__YOUR INSTRUCTIONS__. According to the text below on regular expressions and regular grammars, with which suffix should the iterative merging of common suffixes start?

━━━━━ SELECTED EXCERPT ━━━━━

Regular expressions and regular grammars
There is a close connection between a regexp and a RG: the language of a
regular grammar must be the set corresponding to some regexp, but it does
not tell us how to find such a regexp.
BNF to Syntax Diagram
If the regexp is given in BNF, then we can find the regexp in a fairly
straightforward way by drawing the syntax diagram for the grammar.
Any adjacent symbols are a concatenation, and non-unique nonterminal is
a disjunction, and any recursive rule is a closure. Any terminal is a
state, and any nonterminal is a branch (in a normalised grammar). The
number of branches corresponds to the number of unique prefixes in the
righthand side of the rule for the nonterminal in question.
Start with the "distinguished" (i.e. start) state.
When the paths are completed, merge common suffixes iteratively (starting
with the longest suffix) until there are no common suffixes. Merge the
ends of the paths into a single exit path.

━━━━━ DATASET ENTRIES ━━━━━

First-principles data

CsRbNaAs in P63mc by PBEsol -> ΔEf -0.33 eV/atom
Be2MgZnGe4N8 in Pm by LDA (remark: doubtful: it includes the strain energy of another functional's geometry) -> ΔEf -0.67 eV/atom
tetragonal Ni2MnSc3 in P4/mmm by r²SCAN -> ΔEf -0.33 eV/atom
orthorhombic Rb4O8I3Cl in Imm2 by HSE06 (remark: doubtful: two programs disagree under PBEsol) -> ΔEf -0.78 eV/atom
TiNb2N3 in P-6m2 by SevenNet-0 (machine-learned potential) -> ΔEf -1.19 eV/atom
Na2LiNb3Rh3In3 in Imm2 by TM (remark: doubtful: it includes the strain energy of another functional's geometry) -> ΔEf -0.14 eV/atom
orthorhombic BaTeS3 in Pnma by r2SCAN+SOC (remark: doubtful: it includes the strain energy of another functional's geometry) -> ΔEf -1.09 eV/atom
monoclinic CrP4 in C2/c by r²SCAN -> ΔEf -0.29 eV/atom
monoclinic Zn3CdMgTe5 in Cm by PBEsol -> ΔEf -0.47 eV/atom
tetragonal Zn2Ca3Sr in P4mm by optPBE-vdW (remark: doubtful: it includes the strain energy of another functional's geometry) -> ΔEf -0.21 eV/atom
monoclinic Pt2IrS6 in C2/m by rev-vdW-DF2 -> ΔEf -0.50 eV/atom
rhombohedral ZnHg3MgTe5 in R3m by HSE06 -> ΔEf -0.49 eV/atom
Yb5Si3 in P63/mcm by MS-PBEl (remark: doubtful: it includes the strain energy of another functional's geometry) -> ΔEf -0.32 eV/atom; vs observed: formation enthalpy -386.4 kJ/mol, or -0.5006 eV/atom (298 K, Knudsen effusion mass spectrometry and weight loss)
monoclinic Sc6Sb5Se in C2/m by PBEsol -> ΔEf -1.11 eV/atom
Hf6NO in R-3 by PBEsol -> ΔEf -1.22 eV/atom
tetragonal InK2CsBr4 in I4/mmm by PET-OMAD-S (machine-learned potential) -> ΔEf -1.54 eV/atom
trigonal MoNa2F6 in P-31m by LDA (remark: doubtful: it includes the strain energy of another functional's geometry) -> ΔEf -3.00 eV/atom
stetindite (CeSiO4) by HSE06 -> ΔEf -3.34 eV/atom; vs observed: formation enthalpy -1972 kJ/mol (powder, 298 K, oxide melt solution calorimetry)
MoReS4 in Pmmn by r2SCAN+rVV10 (remark: doubtful: it includes the strain energy of another functional's geometry) -> ΔEf -0.74 eV/atom
monoclinic HgAg2Pd4Ta2 in Cm by vdW-DF (remark: doubtful: it includes the strain energy of another functional's geometry) -> ΔEf -0.04 eV/atom
monoclinic Si2GeSn in P2/m by PBEsol -> ΔEf 0.12 eV/atom
orthorhombic NiLa5Te2 in Pbam by OFR2 (remark: doubtful: it includes the strain energy of another functional's geometry) -> ΔEf -0.94 eV/atom
monoclinic Ti3Zr5Se8 in Cm by PET-MAD-S 1.6 (machine-learned potential) -> ΔEf -1.37 eV/atom
Ag2MoBr6 in R-3 by r²SCAN (remark: doubtful: it includes the strain energy of another functional's geometry) -> ΔEf -0.70 eV/atom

At the TASK level, Cd2P3SbSi2 (space group C2) shows a direction-averaged hole mass m_h (harmonic mean) of 0.241 m_e.
According to LDA, Hf2ZrSnSe8 (space group P3m1) (remark: doubtful: the gap is so narrow that the bands may be inverted) has a direction-averaged hole mass m_h (harmonic mean) of 0.254 m_e.
According to GGA-PBEsol, RbGaSbH (space group P3m1) has a direction-averaged hole mass m_h (harmonic mean) of 0.105 m_e, a Voigt–Reuss–Hill shear modulus of 17.30 GPa, a Young's modulus E in the Hill approximation of 42.79 GPa, a c11 of 72.01 GPa and a c12 of 20.76 GPa.
According to PBEsol+D3, BaLi4N2 (space group I4_1/amd) has a direction-averaged hole mass m_h (harmonic mean) of 1.923 m_e.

━━━━━

__SOLUTION TO THE PROBLEM__. The longest suffix.